The task:
Could you print the data that follows exactly as given?

Source data:
════════════════════

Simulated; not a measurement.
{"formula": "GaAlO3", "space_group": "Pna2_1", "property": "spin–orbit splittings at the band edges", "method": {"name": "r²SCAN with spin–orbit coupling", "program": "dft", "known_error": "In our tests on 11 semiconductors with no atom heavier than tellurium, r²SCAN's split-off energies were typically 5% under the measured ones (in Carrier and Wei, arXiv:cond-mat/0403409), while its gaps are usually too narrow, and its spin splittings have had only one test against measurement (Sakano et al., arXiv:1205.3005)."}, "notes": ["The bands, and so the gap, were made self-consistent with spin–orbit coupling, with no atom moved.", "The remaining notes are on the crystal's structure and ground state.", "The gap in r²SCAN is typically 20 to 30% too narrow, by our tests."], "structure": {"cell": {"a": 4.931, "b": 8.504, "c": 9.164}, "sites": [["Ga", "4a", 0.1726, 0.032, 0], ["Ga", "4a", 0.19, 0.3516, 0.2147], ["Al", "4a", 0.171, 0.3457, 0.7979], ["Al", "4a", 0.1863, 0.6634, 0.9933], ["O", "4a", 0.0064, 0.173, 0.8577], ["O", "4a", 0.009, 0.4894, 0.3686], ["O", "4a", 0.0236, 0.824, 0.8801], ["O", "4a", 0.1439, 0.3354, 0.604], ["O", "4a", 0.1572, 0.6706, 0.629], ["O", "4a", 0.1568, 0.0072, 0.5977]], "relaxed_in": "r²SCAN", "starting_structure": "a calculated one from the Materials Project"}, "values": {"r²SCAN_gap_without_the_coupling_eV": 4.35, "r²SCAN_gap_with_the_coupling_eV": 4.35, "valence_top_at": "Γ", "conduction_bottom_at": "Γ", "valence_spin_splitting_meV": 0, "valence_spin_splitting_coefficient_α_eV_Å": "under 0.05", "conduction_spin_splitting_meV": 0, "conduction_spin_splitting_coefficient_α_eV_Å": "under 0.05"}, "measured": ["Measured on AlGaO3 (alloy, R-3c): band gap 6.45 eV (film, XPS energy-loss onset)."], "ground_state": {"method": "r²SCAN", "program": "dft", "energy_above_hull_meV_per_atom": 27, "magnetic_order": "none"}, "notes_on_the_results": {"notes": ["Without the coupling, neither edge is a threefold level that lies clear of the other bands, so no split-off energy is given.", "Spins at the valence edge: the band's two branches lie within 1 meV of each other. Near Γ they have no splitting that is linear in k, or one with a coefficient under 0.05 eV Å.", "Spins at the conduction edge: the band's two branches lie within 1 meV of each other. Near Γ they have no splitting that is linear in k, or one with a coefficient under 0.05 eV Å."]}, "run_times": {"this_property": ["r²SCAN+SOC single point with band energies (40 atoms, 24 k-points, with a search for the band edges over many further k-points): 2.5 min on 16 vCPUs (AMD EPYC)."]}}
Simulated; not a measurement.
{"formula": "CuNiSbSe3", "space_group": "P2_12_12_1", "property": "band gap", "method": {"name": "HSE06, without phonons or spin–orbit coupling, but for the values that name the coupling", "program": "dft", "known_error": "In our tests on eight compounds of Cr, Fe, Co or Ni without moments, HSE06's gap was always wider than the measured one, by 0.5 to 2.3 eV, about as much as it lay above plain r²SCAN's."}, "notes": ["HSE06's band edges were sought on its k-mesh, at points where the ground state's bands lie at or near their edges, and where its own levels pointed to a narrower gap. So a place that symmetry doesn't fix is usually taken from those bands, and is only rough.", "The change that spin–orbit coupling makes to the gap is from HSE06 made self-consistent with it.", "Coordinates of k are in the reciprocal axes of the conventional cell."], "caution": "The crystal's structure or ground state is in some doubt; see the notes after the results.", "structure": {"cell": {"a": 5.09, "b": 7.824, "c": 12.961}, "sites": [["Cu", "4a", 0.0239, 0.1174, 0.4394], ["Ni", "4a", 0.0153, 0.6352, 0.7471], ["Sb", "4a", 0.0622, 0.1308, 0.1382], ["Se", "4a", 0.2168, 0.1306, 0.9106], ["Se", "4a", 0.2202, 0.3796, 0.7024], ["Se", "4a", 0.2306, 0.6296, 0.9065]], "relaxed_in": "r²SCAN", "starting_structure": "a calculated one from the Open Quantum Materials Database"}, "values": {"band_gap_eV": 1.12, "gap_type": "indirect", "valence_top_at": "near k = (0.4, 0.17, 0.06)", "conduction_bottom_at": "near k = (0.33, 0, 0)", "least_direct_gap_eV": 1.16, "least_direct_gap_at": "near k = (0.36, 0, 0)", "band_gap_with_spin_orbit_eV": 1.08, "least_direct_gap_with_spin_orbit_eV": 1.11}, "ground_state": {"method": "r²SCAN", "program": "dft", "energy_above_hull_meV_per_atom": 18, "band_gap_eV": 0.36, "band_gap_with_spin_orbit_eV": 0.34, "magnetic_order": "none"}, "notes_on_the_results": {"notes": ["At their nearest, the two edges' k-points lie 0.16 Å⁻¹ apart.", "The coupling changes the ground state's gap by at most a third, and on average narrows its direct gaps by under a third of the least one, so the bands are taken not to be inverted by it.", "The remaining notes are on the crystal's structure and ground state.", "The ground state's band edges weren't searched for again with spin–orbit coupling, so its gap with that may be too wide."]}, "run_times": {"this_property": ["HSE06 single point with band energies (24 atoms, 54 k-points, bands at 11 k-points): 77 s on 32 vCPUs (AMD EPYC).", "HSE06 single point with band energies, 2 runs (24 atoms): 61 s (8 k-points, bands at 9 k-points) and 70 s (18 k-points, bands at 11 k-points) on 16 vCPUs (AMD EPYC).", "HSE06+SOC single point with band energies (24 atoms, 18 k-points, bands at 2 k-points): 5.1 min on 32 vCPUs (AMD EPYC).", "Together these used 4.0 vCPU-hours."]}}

════════════════════

Solution to this task:
Simulated; not a measurement.
{"formula": "GaAlO3", "space_group": "Pna2_1", "property": "spin–orbit splittings at the band edges", "method": {"name": "r²SCAN with spin–orbit coupling", "program": "dft", "known_error": "In our tests on 11 semiconductors with no atom heavier than tellurium, r²SCAN's split-off energies were typically 5% under the measured ones (in Carrier and Wei, arXiv:cond-mat/0403409), while its gaps are usually too narrow, and its spin splittings have had only one test against measurement (Sakano et al., arXiv:1205.3005)."}, "notes": ["The bands, and so the gap, were made self-consistent with spin–orbit coupling, with no atom moved.", "The remaining notes are on the crystal's structure and ground state.", "The gap in r²SCAN is typically 20 to 30% too narrow, by our tests."], "structure": {"cell": {"a": 4.931, "b": 8.504, "c": 9.164}, "sites": [["Ga", "4a", 0.1726, 0.032, 0], ["Ga", "4a", 0.19, 0.3516, 0.2147], ["Al", "4a", 0.171, 0.3457, 0.7979], ["Al", "4a", 0.1863, 0.6634, 0.9933], ["O", "4a", 0.0064, 0.173, 0.8577], ["O", "4a", 0.009, 0.4894, 0.3686], ["O", "4a", 0.0236, 0.824, 0.8801], ["O", "4a", 0.1439, 0.3354, 0.604], ["O", "4a", 0.1572, 0.6706, 0.629], ["O", "4a", 0.1568, 0.0072, 0.5977]], "relaxed_in": "r²SCAN", "starting_structure": "a calculated one from the Materials Project"}, "values": {"r²SCAN_gap_without_the_coupling_eV": 4.35, "r²SCAN_gap_with_the_coupling_eV": 4.35, "valence_top_at": "Γ", "conduction_bottom_at": "Γ", "valence_spin_splitting_meV": 0, "valence_spin_splitting_coefficient_α_eV_Å": "under 0.05", "conduction_spin_splitting_meV": 0, "conduction_spin_splitting_coefficient_α_eV_Å": "under 0.05"}, "measured": ["Measured on AlGaO3 (alloy, R-3c): band gap 6.45 eV (film, XPS energy-loss onset)."], "ground_state": {"method": "r²SCAN", "program": "dft", "energy_above_hull_meV_per_atom": 27, "magnetic_order": "none"}, "notes_on_the_results": {"notes": ["Without the coupling, neither edge is a threefold level that lies clear of the other bands, so no split-off energy is given.", "Spins at the valence edge: the band's two branches lie within 1 meV of each other. Near Γ they have no splitting that is linear in k, or one with a coefficient under 0.05 eV Å.", "Spins at the conduction edge: the band's two branches lie within 1 meV of each other. Near Γ they have no splitting that is linear in k, or one with a coefficient under 0.05 eV Å."]}, "run_times": {"this_property": ["r²SCAN+SOC single point with band energies (40 atoms, 24 k-points, with a search for the band edges over many further k-points): 2.5 min on 16 vCPUs (AMD EPYC)."]}}
Simulated; not a measurement.
{"formula": "CuNiSbSe3", "space_group": "P2_12_12_1", "property": "band gap", "method": {"name": "HSE06, without phonons or spin–orbit coupling, but for the values that name the coupling", "program": "dft", "known_error": "In our tests on eight compounds of Cr, Fe, Co or Ni without moments, HSE06's gap was always wider than the measured one, by 0.5 to 2.3 eV, about as much as it lay above plain r²SCAN's."}, "notes": ["HSE06's band edges were sought on its k-mesh, at points where the ground state's bands lie at or near their edges, and where its own levels pointed to a narrower gap. So a place that symmetry doesn't fix is usually taken from those bands, and is only rough.", "The change that spin–orbit coupling makes to the gap is from HSE06 made self-consistent with it.", "Coordinates of k are in the reciprocal axes of the conventional cell."], "caution": "The crystal's structure or ground state is in some doubt; see the notes after the results.", "structure": {"cell": {"a": 5.09, "b": 7.824, "c": 12.961}, "sites": [["Cu", "4a", 0.0239, 0.1174, 0.4394], ["Ni", "4a", 0.0153, 0.6352, 0.7471], ["Sb", "4a", 0.0622, 0.1308, 0.1382], ["Se", "4a", 0.2168, 0.1306, 0.9106], ["Se", "4a", 0.2202, 0.3796, 0.7024], ["Se", "4a", 0.2306, 0.6296, 0.9065]], "relaxed_in": "r²SCAN", "starting_structure": "a calculated one from the Open Quantum Materials Database"}, "values": {"band_gap_eV": 1.12, "gap_type": "indirect", "valence_top_at": "near k = (0.4, 0.17, 0.06)", "conduction_bottom_at": "near k = (0.33, 0, 0)", "least_direct_gap_eV": 1.16, "least_direct_gap_at": "near k = (0.36, 0, 0)", "band_gap_with_spin_orbit_eV": 1.08, "least_direct_gap_with_spin_orbit_eV": 1.11}, "ground_state": {"method": "r²SCAN", "program": "dft", "energy_above_hull_meV_per_atom": 18, "band_gap_eV": 0.36, "band_gap_with_spin_orbit_eV": 0.34, "magnetic_order": "none"}, "notes_on_the_results": {"notes": ["At their nearest, the two edges' k-points lie 0.16 Å⁻¹ apart.", "The coupling changes the ground state's gap by at most a third, and on average narrows its direct gaps by under a third of the least one, so the bands are taken not to be inverted by it.", "The remaining notes are on the crystal's structure and ground state.", "The ground state's band edges weren't searched for again with spin–orbit coupling, so its gap with that may be too wide."]}, "run_times": {"this_property": ["HSE06 single point with band energies (24 atoms, 54 k-points, bands at 11 k-points): 77 s on 32 vCPUs (AMD EPYC).", "HSE06 single point with band energies, 2 runs (24 atoms): 61 s (8 k-points, bands at 9 k-points) and 70 s (18 k-points, bands at 11 k-points) on 16 vCPUs (AMD EPYC).", "HSE06+SOC single point with band energies (24 atoms, 18 k-points, bands at 2 k-points): 5.1 min on 32 vCPUs (AMD EPYC).", "Together these used 4.0 vCPU-hours."]}}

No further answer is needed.